Let's compare a podcast to its direct transcription. In a text, people willing to get to the point skip through the chatter until they get what they're looking for. In an audio, they have to take it at the talkers' pace.
QUOTE (RHat @ Apr 14 2013, 12:11 AM)

As for the death of the middle class, that implies something pretty specific - a dramatic increase in the gap between those who have and those who do not, and a lack of middle ground. Middle class is not defined as "above the poverty line", either.
A dramatic
further increase? The world in SR is already divided into distinct classes: the SINless, who are well below the poverty line; the low ring of the corp workers, who are poor, but make the ends meet more or less; the corp citizens, who do not live in luxury, but make a decent living (and they are the closest there is to a middle class in any noticeable numbers); and the movers and shakers who make billions.
How exactly can you widen the income gap? Plunge the corp workers into poverty? Move the corp citizens from decent living to being poor?
QUOTE (Ixal @ Apr 14 2013, 12:15 AM)

That were his words. No idea what it will mean (I am also pretty sure every edition change had some retcons in it)
I believe the splats mostly had retcons, albeit rather minor ones, ones I'd just as well write off as simple small errors (or corrections to make the fluff from different parts of the system work together).
QUOTE (Ixal @ Apr 14 2013, 12:15 AM)

The corps are back to owning the Matrix. There is a free layer of it for the poor, but there is hardly anything interesting in it (I guess mostly advertisement and illegal stuff when you know where to look).
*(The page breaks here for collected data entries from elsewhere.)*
lanthanum iron silicide LaFe4Si2 (Pnnm, No. 58) by PBE => enthalpy of formation -0.37 eV atom⁻¹
V2GeO (Cmmm, No. 65) by LDA => calculated energy band gap 0.00 eV
Al2SbBi (Pm, No. 6) by PET-OMat-S (machine-learned potential) => mean atomic volume 31.8 Å³/atom
Ga4N3P (P3m1, No. 156), in the unit cell of Al4N3P by r2SCAN => mean density of states in a window of roughly ±0.2 eV centred on EF 0.042 states/eV per atom
yttrium aluminum sulfide YAlS3 (P63/mmc, No. 194), under 2.5 GPa pressure by LDA => calculated Eg (direct) 0.982 eV
ordered Sn0.5Ge0.5 (P63/mmc, No. 194) by GFN1-xTB (tight binding) => mean atomic volume 21.3 Å³/atom
nickel tin antimonide Ni3Sn2Sb2 (Cm, No. 8) by PBE => mean density of states in a window of roughly ±0.2 eV centred on EF 0.407 states/eV per atom
bismuth iridium niobium sulfide BiIr2NbS8 (Pmn21, No. 31), biaxially strained by -1% in the (001) plane by r²SCAN+D3(BJ) => longest S bond length in the first coordination shell 2.626 Å, strain perpendicular to the (001) plane 0.850 %
intermetallic CdHfBi2 (R-3m, No. 166) by PBE => mean atomic volume 29.3 Å³/atom
mercury indium gallium selenide HgInGaSe4 (Aem2, No. 39), under 0.5 GPa pressure by HSE06@PBE => calculated energy band gap 1.08 eV
SnSi3C4 (Amm2), +1.6% uniaxial strain along [100] by LDA => calculated energy band gap 0.98 eV
AlPN2 (P-6m2, No. 187) by LDA => enthalpy of formation -0.26 eV atom⁻¹
barium copper oxide BaCu2O2 (I41/amd, No. 141), biaxially strained by -3% in the (100) plane by LDA+U => hole effective mass (harmonic mean over directions) 0.720 m_0, strain energy per atom 17.72 meV/atom, average of the two in-plane principal stresses (tension taken as positive) -6.355 GPa
ordered Sn0.5Si0.5O2 (P2, No. 3), biaxially strained by +1.6% in the (010) plane by PBEsol => longest Si bond length in the first coordination shell 1.651 Å, strain perpendicular to the (010) plane -1.658 %
epsilon-molybdenum trioxide by rVV10 => calculated Eg (direct) 2.696 eV; vs experiment: MoO3 (orthorhombic alpha-MoO3, Pnma): smallest direct gap 3.2 eV (nanostructure, diffuse reflectance spectroscopy)
α-quartz silica by MACE-MPA-0+D3(BJ) (machine-learned potential) => enthalpy of formation -3.00 eV atom⁻¹; vs experiment: formation enthalpy -911 kJ/mol (α-quartz, 298 K)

Computed values

- SbSe2 in C2/m, neutral vacant Sb site, Sb-rich: r²SCAN+rVV10 formation enthalpy 1.80 eV
- NaMnCrF6 in P321: r²SCAN+U calculated direct gap E_g^dir 3.77 eV
- BaIBr in Pnma: r²SCAN+rVV10 mean atomic volume 36.9 Å³ per atom
- Be2Ge2As3P in C2, C on P's site: the study of a defect (r²SCAN, against HSE06's band edges) defect formation energy E_f (E_F at midgap, most favorable chemical potentials) 1.74 eV, ΔH_f of the defect at E_F = E_VBM + E_g/2 on its energetically preferred site, in its most favorable growth limit 1.74 eV
- TiAs2O7 in C2/c: r²SCAN+rVV10 E_form -1.94 eV per atom
- NbPt3 in Pmmn, (021) surface: r²SCAN+rVV10 specific surface energy 2.53 J/m²
- W12Al7CuO48 in P1: PBE0 E_form -2.33 eV per atom
- HfGeTe3 in Pnma: r²SCAN+rVV10 mean atomic volume 31.6 Å³ per atom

DFT results

MACE-MPA-0 (machine-learned potential) gives ordered Ba$_{0.5}$Sr$_{0.5}$PbO$_3$ (Fm$\bar{3}$m, No. 225) (remark: without LO-TO splitting) a highest phonon wavenumber at q = 0 (without LO–TO splitting) of 669 1/cm.

MACE-MPA-0+D3(BJ) (machine-learned potential) predicts that ordered Mg$_{0.5}$Zn$_{0.5}$HfO$_3$ (R3, No. 146) (remark: without LO-TO splitting) has a highest phonon wavenumber at q = 0 (without LO–TO splitting) of 640 1/cm.

DFT (PBEsol) predicts that monoclinic NaOH (P21/m) (+3% uniaxial strain along [010], other dimensions held) (remark: without LO-TO splitting) has a highest phonon wavenumber at q = 0 (without LO–TO splitting) of 3764 1/cm.

PET-OMat-S (machine-learned potential) predicts that WC-type NNb (P$\bar{6}$m2, No. 187) (shear strain of +1.2% between the [1$\bar{1}$00] and [11$\bar{2}$0] directions) (remark: without LO-TO splitting) has a highest phonon wavenumber at q = 0 (without LO–TO splitting) of 531 1/cm.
compound & symmetry & theory & k (film, λ = 248 nm) & optical constant n of the film at a wavelength of 248 nm \\
\hline
LiBC & I4/mcm & r2SCAN with the gap of HSE06, with independent particles & 0.64 & 1.36 \\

Computed values

Formula; Case; Functional; Remark; Result
isolated neutral Li–V diatomic system; lowest-lying state found, measured from the free-atom dissociation limit; scalar-relativistic CCSD(T); not checked against measurements; "interaction energy at a separation of 0.07 Å 8782.5 eV; interaction energy at a separation of 0.1 Å 5199.1 eV; interaction energy at a separation of 0.125 Å 3667.2 eV; interaction energy at a separation of 0.15 Å 2722.6 eV; interaction energy at a separation of 0.2 Å 1639.6 eV; interaction energy at a separation of 0.25 Å 1048.0 eV"
isolated neutral Cd–Re diatomic system; lowest-lying state found, measured from the free-atom dissociation limit; scalar-relativistic CCSD(T); "not checked against measurements; lacks spin-orbit coupling, which matters here; less sure, as one determinant describes the pair poorly"; interaction energy at a separation of 2.4 Å 1.155 eV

Calculated properties

Task: estimate the r²SCAN result for Sc8InGaAl2N12 in P-1 (-1.5% biaxial strain in the (001) plane).
Answer: E$_{strained}$ − E$_{unstrained}$ 8.229 meV atom⁻¹ and average in-plane stress (σ$_{xx}$ + σ$_{yy}$)/2 (tensile > 0) -8.339 GPa

Task: estimate the SevenNet-0 (machine-learned potential) result for Ir$_{2}$PtNiSi$_{4}$ in Pm, No. 6 (biaxially strained by -1% in the (100) plane).
Answer: atomic volume 14.1 Å³/atom

Q: What does GGA-PBE give for wurtzite ZnS in P63mc?
A: The minimum optical phonon frequency ω$_{min}$ at the Γ point (imaginary modes negative) is 66.97 1/cm and the average ε$_{∞}$ is 5.845.
Measurements on ZnS (phase not stated) find an electronic permittivity of 5.13.

Q: What does GGA-PBE give for Fe$_{2}$Co$_{3}$Pt$_{3}$ in P-4m2, No. 115 (-2.4% [001] uniaxial strain)?
A: The unit-cell parameter a is 3.777 Å, the cell parameter along the c axis is 7.308 Å, the crystallographic density D$_{x}$ is 13.91 g cm⁻³, the avg. NN distance r$_{NN}$ is 2.596 Å, the shortest bond length from Co to its first coordination sphere is 2.570 Å and the distance from cobalt to the furthest atom in its first coordination sphere is 2.683 Å.

Task: estimate the PET-MAD-S 1.6 (machine-learned potential) result for Ti4C3Si in P63/mmc.
Answer: modulus of rigidity (Hill average) 134.9 GPa, polycrystalline Young's modulus (Hill) 327.4 GPa, second-order elastic constant C$_{11}$ 353.4 GPa, second-order elastic constant C$_{12}$ 105.5 GPa, second-order elastic constant C$_{13}$ 112.8 GPa and second-order elastic constant C$_{33}$ 345.6 GPa

Task: estimate the GGA-PBEsol result for ZrMoPt$_{4}$Si$_{6}$ in Pm, No. 6.
Answer: unit-cell parameter a 5.503 Å, lattice constant b 3.550 Å, cell parameter along the c axis 9.352 Å, crystallographic density D$_{x}$ 10.32 g cm⁻³, avg. NN distance r$_{NN}$ 2.455 Å and lattice parameter β (conventional cell) 90.12 °

Q: What does PET-OMat-S (machine-learned potential) give for CaTiB$_{4}$C$_{4}$ in P4/m, No. 83 (biaxially strained by -3% in the (001) plane)?
A: The E$_{strained}$ − E$_{unstrained}$ is 41.64 meV atom⁻¹ and the average in-plane stress (σ$_{xx}$ + σ$_{yy}$)/2 (tensile > 0) is -24.96 GPa.

Q: What does PET-MAD-S 1.6 (machine-learned potential) give for Cu2HgTiTe4 in I-42m?
A: The formation enthalpy is -0.32 eV/atom.

Task: estimate the r²SCAN result for ordered Ge$_{1.5}$Sn$_{1.5}$N$_{4}$ in Pm, No. 6 (remark: doubtful: it includes the strain energy of another functional's geometry).
Answer: formation enthalpy 0.09 eV/atom

Q: What does rev-vdW-DF2 give for ReSnS$_{2}$Te$_{2}$ in P-6m2, No. 187?
A: The formation enthalpy is -0.06 eV/atom.

Q: What does GGA-PBE give for ZrTa$_{2}$N$_{3}$ in I4/mmm, No. 139?
A: The minimum optical phonon frequency ω$_{min}$ at the Γ point (imaginary modes negative) is 76.80 1/cm.

Task: estimate the r²SCAN result for Ba$_{2}$ZrPbO$_{6}$ in P4/mmm, No. 123.
Answer: formation enthalpy -2.81 eV/atom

We ran r²SCAN on Pt₅Cr (Cmmm) and found that its computed band-gap energy is 0.0 eV.

When D023-ZrGa3 (I4/mmm) is calculated with r²SCAN, the width of the spectral range with hyperbolic behavior is 0.00 eV, the C*_ab is 2, the CIE 1976 lightness (L*) is 82, the a* is -2, the CIELAB yellow-blue coordinate b* is 0.0 and the lowest plasma energy E_p over electric-field directions is 3.65 eV.

When rock-salt MgS (Fm-3m) (carriers: holes) is calculated with PBEsol, with HSE06's band energies, the hole mobility along the highest-mobility axis (full matrix elements) is 18 cm² V⁻¹ s⁻¹, the μ(m*_DOS/m_0)^(3/2) for holes is 55 cm² V⁻¹ s⁻¹, the hole momentum relaxation time is 12 fs, the magnitude of the Seebeck coefficient at a hole concentration of 10¹⁸ cm⁻³ in that model is 550 μV/K, the ρ_acoustic/ρ_total for holes, to the nearest 5% is 15 % and the hole DOS effective mass from the HSE06 band structure is 2.12 m_0.

When NaSi₂N₃ (Cmc2₁) is calculated with an independent-particle absorption spectrum (r2SCAN, shifted to G0W0's gap) (remark: by direct transitions alone, 0.77 eV above the indirect gap), the absorption onset (α = 1 μm⁻¹) is 7.33 eV.

We ran an index that was given by hand on GaV₂C (P6₃/mmc) (gap: HSE06) (remark: with an index that was given by hand) and found that its mask ΔBF between two pitches is 12.9 nm, its absorber thickness for OD = 3 at λ = 193 nm is 36 nm, its contrast for dense lines and spaces on the mask is 90.7 %, its n (film, λ = 193 nm) is 1.10 and its k_film(193 nm) is 3.05.

When the (010) surface of ScTa(PO4)2(SO4) (Cc) is calculated with r²SCAN, the E_surf is 1.1 J m-2.

When an Al₅Ag₃Ba(010) slab (Cmcm) is calculated with GGA-PBEsol, the E_surf is 1.0 J m-2.

When Sn₂Rb₂O₃ (R3̄m) is calculated with Boltzmann equation in r2SCAN+rVV10, the r2SCAN Boltzmann-equation mean phonon linewidth relative to frequency at 300 K is 9.30 %.

When cubic BAs is calculated with DD-RSH-CAM with spin-orbit coupling, the computed excess of the smallest direct bandgap over the fundamental bandgap at the DD-RSH-CAM level is 2.21 eV.

We ran r²SCAN on ScDyCaSe₄ (P2/m) and found that its D_calc is 4.90 g/cm³ and its signed distance to the hull of all other phases (positive above) is 5 meV atom⁻¹.

We ran r2SCAN+rVV10 on PbSc₃B (Pm3̄m) and found that its modulus of elasticity in shear is 74 GPa and its Young's modulus is 172 GPa.

We ran r2SCAN+U on GdY3V4O16 (C222) (remark: the magnetic order is undecided) and found that its maximum on-site magnetic moment is 6.88 μ_B, its J_s is 0.25 T and its energy of the lowest non-ferromagnetic order relative to the ferromagnetic state is 0.0 meV per magnetic atom.

We ran HSE on Sr₆YAlB₆O₁₈ (R3̄) and found that its computed smallest direct band-gap energy E_g,dir is 6.77 eV, its D_calc is 4.23 g/cm³ and its signed distance to the hull of all other phases (positive above) is -5 meV atom⁻¹.

When VNiO₃ (P1̄) is calculated with HSE06, on the structure from r2SCAN+U, of the electrons alone, at long wavelengths, the birefringence δ is 0.249 and the index of refraction (n) is 2.392.

We ran HSE on CaZn4Se5 (P3m1) and found that its volume per atom is 25 Å3/atom.

When TlCd₃Sr₄ (I4/mmm) is calculated with r²SCAN, the modulus of elasticity in shear is 18 GPa and the Young's modulus is 45 GPa.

CsMnCl3 (Pm-3m), -3% biaxial strain in the (001) plane; DFT (LDA); net spin moment 0.0 μB per atom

The rest is controlled by the corps and pay per use and when you are hacking stuff its a race against the clock. The corps will notice and they will fry you when you stay to long (or call GOD to do it).
Doesn't make much sense to me as of now.
Suppose you work for a corp and want to buy a second-hand car. Can you do that? Supposedly, you can. How is it possible to distinguish your search queries from the search queries of a hacker doing Data Search? Who is analyzing the trillions of queries done daily?
Now, suppose you're a telecommuting corp office worker. Each morning you put on the trodes and spend 14 hours sorting papers. What is to distinguish your connection to the central office node from a hacker's?